Roots of public education
To understand public education today, it is important to explore how it evolved — and why. Understanding the roots of our public education system can help us understand the problems we face today.
- At its beginning, the goal of the public education system was to equip citizens to read and understand the Bible.
- As the country was established and experienced growing pains, it became important to assimilate the many diverse streams of immigrants. But religion in the form of Protestant Christianity remained the organizing principle, and the Bible, prayer and other tools such as catechisms made up the bulk of teaching materials. Read Primers and Readers: Agents of Change or Maintainers of Status Quo?
- A painful part of our history is the fact that slaves were prohibited by law from learning to read and write. Read Literacy for Slaves: A Long, Hard Road and Slave Laws.
- As more immigrants arrived toward the end of the 19th century, education was primarily perceived as a social mechanism to change children into productive workers. Law and order, righteousness, and civil duty were stressed. The familiar descriptive metaphor of the melting pot is grounded in this influx of immigrants. Read The Melting Pot. Compare that image with Diversity Salad or Stew Pot?

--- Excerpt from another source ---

Simulation summary

An O atom (bonded to 2 In, 1 Ga and 1 Zn; 3.82 Å from the defect) at interstitial H (charge -1; as a hydroxyl; nearest metals Ga at 2.5 Å, Ga at 2.6 Å, Zn at 2.6 Å, In at 2.7 Å and Ga at 2.8 Å) in a-InGaZnO4 model prepared by cooling at 270 K/ps was studied in LAK on r2SCAN geometries (remark: such values missed their lab check; a learned potential made the glass; it may ionize in a larger cell; metals trap two of the electrons, and in HSE06 such forms are almost never as stable as charge +1; includes a lasting rearrangement of the glass), where its NQCC C_Q for ¹⁷O equals -2.20 MHz. An O atom (bonded to 1 In and 2 Ga at 1.83 to 2.13 Å) in a-In–Ga–Zn–O with cation ratio In:Ga:Zn = 2:1:1 (defect-free, melt-quenched sample 6) was studied in r2SCAN with semicore states (remark: such values missed their lab check; a learned potential made the glass), where its NQCC C_Q for ¹⁷O equals 5.20 MHz. An O atom (bonded to 1 In, 1 Ga and 2 Zn; to 1 In, 1 Ga and 1 Zn without the defect; 3.52 Å from the defect) at an O vacancy (charge +2; the missing O was bonded to 1 In and 3 Zn; nearest metals Zn at 2.0 Å, Zn at 2.0 Å, Zn at 2.3 Å, In at 2.4 Å and In at 3.3 Å) in amorphous In-Ga-Zn oxide (In:Ga:Zn = 1:1:2) was studied in r2SCAN (remark: such values missed their lab check; a learned potential made the glass; includes a lasting rearrangement of the glass), where its NQCC C_Q for ¹⁷O equals 3.47 MHz and its EFG asymmetry parameter η equals 0.67. Within r2SCAN, an O atom (bonded to 1 In and 3 Zn; to 2 In and 2 Zn without the defect; 2.62 Å from the defect) at an O vacancy (charge +2; the missing O was bonded to 1 In and 3 Zn; nearest metals Zn at 1.8 Å, Zn at 2.4 Å, Zn at 2.5 Å, Zn at 2.9 Å and In at 3.2 Å) in a-In–Ga–Zn–O with cation ratio In:Ga:Zn = 5:1:6 (remark: such values missed their lab check; a learned potential made the glass) is found to have a NQCC C_Q for ¹⁷O of -3.38 MHz and an EFG asymmetry parameter η of 0.59. Within LAK on r2SCAN geometries, an O atom (bonded to 1 In, 1 Ga and 1 Zn; 3.05 Å from the defect) at an O vacancy holding one H (charge -1; as H on metal; the missing O was bonded to 2 In and 2 Zn; nearest metals Zn at 1.8 Å, Zn at 1.9 Å, In at 2.1 Å, In at 2.5 Å and Zn at 3.6 Å) in a-In–Ga–Zn–O with cation ratio In:Ga:Zn = 4:2:3 (remark: such values missed their lab check; a learned potential made the glass; it may ionize in a larger cell; metals trap two of the electrons, and in HSE06 such forms are almost never as stable as charge +1) is found to have a NQCC C_Q for ¹⁷O of 4.10 MHz. Within HSE06 on r2SCAN geometries, an O atom (bonded to 2 Ga and 1 Zn; 3.20 Å from the defect) at interstitial H (charge -1; as H on metal; nearest metals Zn at 1.7 Å, Zn at 1.9 Å, Zn at 2.3 Å, Zn at 2.8 Å and Zn at 3.0 Å) in a-GaZnO (Ga:Zn = 1:1) (remark: such values missed their lab check; a learned potential made the glass; usually not the lowest form at this charge; includes a lasting rearrangement of the glass; the sign means little, as η is near 1) is found to have a NQCC C_Q for ¹⁷O of 4.92 MHz. An O atom (neighbours Ga at 1.90 Å (which has 5 O), Zn at 1.91 Å (5 O), In at 2.08 Å (5 O); 2.57 Å from the defect) at an O vacancy (charge +2; the missing O was bonded to 3 In and 1 Zn; nearest metals In at 2.4 Å, In at 2.5 Å, In at 2.6 Å, Zn at 2.8 Å and In at 3.5 Å) in a-In–Ga–Zn–O with cation ratio In:Ga:Zn = 3:1:2 was studied in LAK on r2SCAN geometries (remark: such values missed their lab check; a learned potential made the glass), where its NQCC C_Q for ¹⁷O equals 4.49 MHz and its EFG asymmetry parameter η equals 0.78. An O atom (bonded to 3 In; 3.33 Å from the defect) at interstitial H (charge -1; as a hydroxyl; nearest metals Zn at 2.6 Å, In at 2.7 Å, In at 2.7 Å, Zn at 2.9 Å and In at 2.9 Å) in a-In–Ga–Zn–O with cation ratio In:Ga:Zn = 2:1:2 was studied in r2SCAN (remark: such values missed their lab check; a learned potential made the glass; it may ionize in a larger cell; metals trap two of the electrons, and in HSE06 such forms are almost never as stable as charge +1), where its NQCC C_Q for ¹⁷O equals 3.60 MHz and its EFG asymmetry parameter η equals 0.85. Within r2SCAN, an O atom (neighbours Zn at 2.02 Å (which has 4 O), Zn at 2.06 Å (4 O), Zn at 2.08 Å (4 O), In at 2.13 Å (5 O); 2.32 Å from the defect) at an O vacancy (charge +2; the missing O was bonded to 3 In and 2 Zn; nearest metals Zn at 2.2 Å, In at 2.4 Å, In at 2.4 Å, Zn at 2.4 Å and In at 2.6 Å) in a-InZnO (In:Zn = 1:2) (remark: such values missed their lab check; a learned potential made the glass) is found to have a NQCC C_Q for ¹⁷O of 3.48 MHz and an EFG asymmetry parameter η of 0.49. Within LAK on r2SCAN geometries, an O atom (bonded to 3 In and 1 Ga; 2.66 Å from the defect) at an O vacancy (charge +2; the missing O was bonded to 3 In; nearest metals In at 1.9 Å, In at 2.3 Å, In at 2.4 Å, In at 3.1 Å and Ga at 3.2 Å) in a-InGaO (In:Ga = 1:1) (remark: such values missed their lab check; a learned potential made the glass) is found to have a NQCC C_Q for ¹⁷O of 1.32 MHz. Within HSE06 on r2SCAN geometries, an O atom (bonded to 3 In at 2.14 to 2.20 Å) in a-In–Ga–Zn–O with cation ratio In:Ga:Zn = 10:1:1 (defect-free, melt-quenched sample 1) (remark: such values missed their lab check; a learned potential made the glass; the sign means little, as η is near 1) is found to have a NQCC C_Q for ¹⁷O of 2.18 MHz. An O atom (bonded to 1 In, 1 Ga and 2 Zn; 3.48 Å from the defect) at interstitial H (charge +1; as a hydroxyl; nearest metals In at 2.5 Å, In at 2.7 Å, Zn at 2.8 Å, In at 2.9 Å and In at 3.0 Å) in a-In–Ga–Zn–O with cation ratio In:Ga:Zn = 5:1:3 was studied in LAK on r2SCAN geometries (remark: such values missed their lab check; a learned potential made the glass; the sign means little, as η is near 1), where its NQCC C_Q for ¹⁷O equals -2.05 MHz. An O atom (bonded to 2 In and 1 Zn; 3.76 Å from the defect) at interstitial H (charge +1; as a hydroxyl; nearest metals In at 2.3 Å, Zn at 2.5 Å, In at 2.6 Å, In at 2.6 Å and In at 2.9 Å) in a-InZnO (In:Zn = 1:1) was studied in r2SCAN (remark: such values missed their lab check; a learned potential made the glass; the sign means little, as η is near 1), where its NQCC C_Q for ¹⁷O equals -3.82 MHz and its EFG asymmetry parameter η equals 1. Within LAK on r2SCAN geometries, an O atom (bonded to 1 Ga and 3 Zn at 1.84 to 2.10 Å) in amorphous In-Ga-Zn oxide (In:Ga:Zn = 1:3:2) (defect-free, quenched sample 4) (remark: such values missed their lab check; a learned potential made the glass) is found to have a NQCC C_Q for ¹⁷O of -1.61 MHz. Within HSE06 on r2SCAN geometries, an O atom (bonded to 2 Ga and 1 Zn; 3.32 Å from the defect) (the higher in coupling of 2 such) at an O vacancy holding one H (charge -1; as H on metal; the missing O was bonded to 3 Ga; nearest metals Ga at 1.3 Å, Ga at 2.0 Å, Ga at 2.4 Å, Ga at 3.0 Å and Ga at 3.5 Å) in a-GaZnO (Ga:Zn = 5:1) (remark: such values missed their lab check; a learned potential made the glass; metals trap two of the electrons, and in HSE06 such forms are almost never as stable as charge +1) is found to have a NQCC C_Q for ¹⁷O of 5.64 MHz. Within r2SCAN, an O atom (bonded to 1 In and 2 Ga; 3.52 Å from the defect) at interstitial H (charge -1; as a hydroxyl; nearest metals Ga at 2.5 Å, Ga at 2.5 Å, In at 2.5 Å, In at 2.6 Å and In at 2.7 Å) in a-InGaO (In:Ga = 3:1) (remark: such values missed their lab check; a learned potential made the glass; metals trap two of the electrons, and in HSE06 such forms are almost never as stable as charge +1) is found to have a NQCC C_Q for ¹⁷O of 4.64 MHz and an EFG asymmetry parameter η of 0.23.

From these roots, our system of public education has branched out in an attempt to accommodate an increasingly diverse and varied population. Each branch — from secondary education to vocational education through segregation to desegregation to bilingual education, and so on — has emerged in response to the needs perceived by those in power. Our problems today, and the challenges we recognize for tomorrow, must be evaluated in that light.